**WHAT THE EXERCISE ASKS**. Look through the xen/netback patch message below and list the titles of all the patches given under "Juergen Gross (3):", keeping their order.

2023-03-28 13:13:11

by Juergen Gross

[permalink] [raw]
Subject: [PATCH v2 0/3] xen/netback: fix issue introduced recently

The fix for XSA-423 introduced a bug which resulted in loss of network
connection in some configurations.

The first patch is fixing the issue, while the second one is removing
a test which isn't needed. The third patch is making error messages
more uniform.

Changes in V2:
- add patch 3
- comment addressed (patch 1)


Juergen Gross (3):
xen/netback: don't do grant copy across page boundary
xen/netback: remove not needed test in xenvif_tx_build_gops()
xen/netback: use same error messages for same errors

drivers/net/xen-netback/common.h | 2 +-
drivers/net/xen-netback/netback.c | 37 ++++++++++++++++++++++---------
2 files changed, 28 insertions(+), 11 deletions(-)

**INFORMATION SHOWN**.

r2SCAN meta-GGA gives TiSe3 (space group Cmcm) (at 1 GPa) a density of states within about 0.2 eV of the Fermi energy of 0.093 states/eV per atom.
r2SCAN meta-GGA gives B1 indium phosphide (at a pressure of 1 GPa) an atomic volume of 20.5 A^3/atom. In the lab, InP (F-43m) at ambient pressure shows a volume of 25.27 Å³/atom (diffraction).
HSE06 hybrid DFT gives ScV₂ (space group P6/mmm) ((0001) biaxial strain, ε = +1%) a calculated bandgap energy of 0.00 eV.
PET-OMat-S (machine-learned potential) predicts that Ru₃Cu₂Si₅ (space group R3̄m) has a formation energy from the elements of -0.15 eV per atom.
r2SCAN meta-GGA predicts that brownmillerite Sr₂In₂O₅ (-1.5% strain along [010], no Poisson relaxation) has an energy relative to the unstrained structure of 2.317 meV/atom and a tension-positive uniaxial stress of -2.841 GPa.
OFR2 gives Fe₃Si₂ (space group R3̄m) ((0001) biaxial strain, ε = -1.5%) a magnetization M of 0.98 μB/atom.
MACE-MPA-0 (machine-learned potential) predicts that Ag₂CuPS₄ (space group Ama2) has a bulk elastic modulus of 55 GPa.
PBEsol+U predicts that MgMnO₃ (space group Cmcm) (remark: not the ground state) has a magnetization M of 0.60 μB/atom.
HSE06+D3 predicts that C₈H₆N₂S₆ (space group P2₁/c) (at a pressure of 2 GPa) has a calculated direct gap Eg,dir of 1.188 eV.
evGW0@PBEsol predicts that C₈H₄N₂S₂ (space group P2₁/c) has a calculated bandgap energy of 5.19 eV.
HSE06 hybrid DFT predicts that Ni3Si (space group Pm-3m) (+2% biaxial strain in the (110) plane, other dimensions held) has a density of states within about 0.2 eV of the Fermi energy of 0.343 states/eV per atom, an average vF of 1.872 10⁵ m/s, an energy relative to the unstrained structure of 13.49 meV/atom and a ⟨σ∥⟩ (tension positive) of 9.843 GPa.
DFT-LDA gives Ta₂MoSe₂Te₄ (space group P3m1) (remark: doubtful: it includes the strain energy of another functional's geometry) a formation energy from the elements of -0.38 eV per atom.
r2SCAN meta-GGA predicts that CrMoN2 (space group P4/mmm) (at 3 GPa) (remark: doubtful) has a density of states within about 0.2 eV of the Fermi energy of 0.482 states/eV per atom, an average vF of 4.550 10⁵ m/s, a spin polarization ratio near the Fermi energy of -14.66 % and a largest single-site spin moment (m_max) of 2.673 Bohr magnetons.
DFT-LDA gives MoMnIrGe (space group F-43m) (+2% uniaxial strain along [001], other dimensions held) an orbital magnetic moment of the most magnetic element of 0.066 Bohr magnetons, an energy relative to the unstrained structure of 5.809 meV/atom and a tension-positive uniaxial stress of 6.776 GPa.
PBEsol+DMFT predicts that Fe₈GaC₄ (space group I4/m) has a largest paramagnetic-state d-shell local moment at long times of 0.960 Bohr magnetons, a max. d-shell μ_inst of 1.966 Bohr magnetons and a mass enhancement factor of 2.152.
r2SCAN+D3(BJ) gives C₂₈H₁₆N₂ (space group C2/c) (at a pressure of 1.5 GPa) an atomic volume of 9.1 A^3/atom. Measurements on C28H16N2 (C2/c) at ambient pressure find a volume of 10.38 Å³/atom (190 K, diffraction).
r2SCAN meta-GGA predicts that Y2InAlN4 (space group C2/m) has an average distance from the In site to its 6 nearest neighbors of 2.336 angstrom.
PET-MAD-S 1.6 (machine-learned potential) predicts that double perovskite Ca₂LaNbO₆ (under uniaxial strain of +1% in the [001] direction) has an atomic volume of 13.9 A^3/atom.
r2SCAN meta-GGA gives LaZrAgN (space group Cmcm) ((100) biaxial strain, ε = +1%) a density of states within about 0.2 eV of the Fermi energy of 0.514 states/eV per atom, an energy relative to the unstrained structure of 2.263 meV/atom and a ⟨σ∥⟩ (tension positive) of 1.964 GPa.
r2SCAN meta-GGA predicts that Pt₃Au₅ (space group Cmmm) has a calculated density of 19.56 g cm⁻³, an average nearest-neighbor distance ⟨dNN⟩ of 2.824 angstrom, a lattice parameter a of 8.137 angstrom, a length of lattice vector b of 8.311 angstrom, a lattice constant c of 3.942 angstrom and an average distance from the Au site to its 12 nearest neighbors of 2.870 angstrom.
DFT-LDA gives TiNi₂Zn (space group P4/mmm) a density of states within about 0.2 eV of the Fermi energy of 0.818 states/eV per atom, an average vF of 3.068 10⁵ m/s, an isotropic shear modulus μ (Hill approximation) of 55.17 GPa, an aggregate Young's modulus Y (VRH) of 151.7 GPa, an elastic stiffness coefficient c11 of 227.7 GPa and an elastic stiffness coefficient c12 of 198.2 GPa.
DD-RSH-CAM predicts that NaMgSbCl₆ (space group P312) has a calculated direct gap Eg,dir of 5.224 eV.
DFT (PBEsol) gives In₂MnZnF₆ (space group Fm3̄m) (under uniaxial strain of -2% in the [110] direction) a largest single-site spin moment (m_max) of 4.522 Bohr magnetons, a magnetocrystalline anisotropy energy E_MCA (positive favors an easy axis) of 0.000 meV/atom, a magnetocrystalline anisotropy constant K (K > 0 for an easy axis) of -0.002 MJ/m³, an orbital magnetic moment of the most magnetic element of 0.000 Bohr magnetons, an energy relative to the unstrained structure of 1.328 meV/atom and a tension-positive uniaxial stress of -1.298 GPa.
PET-OMat-S (machine-learned potential) gives YMnFeSi₂ (space group F222) (F222 ordered phase) an aggregate shear-wave velocity VS of 3.390 km s⁻¹ and an elastic-constant Debye temperature TD of 453.4 K.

**REPLY TO THE TASK**.
- xen/netback: don't do grant copy across page boundary
- xen/netback: remove not needed test in xenvif_tx_build_gops()
- xen/netback: use same error messages for same errors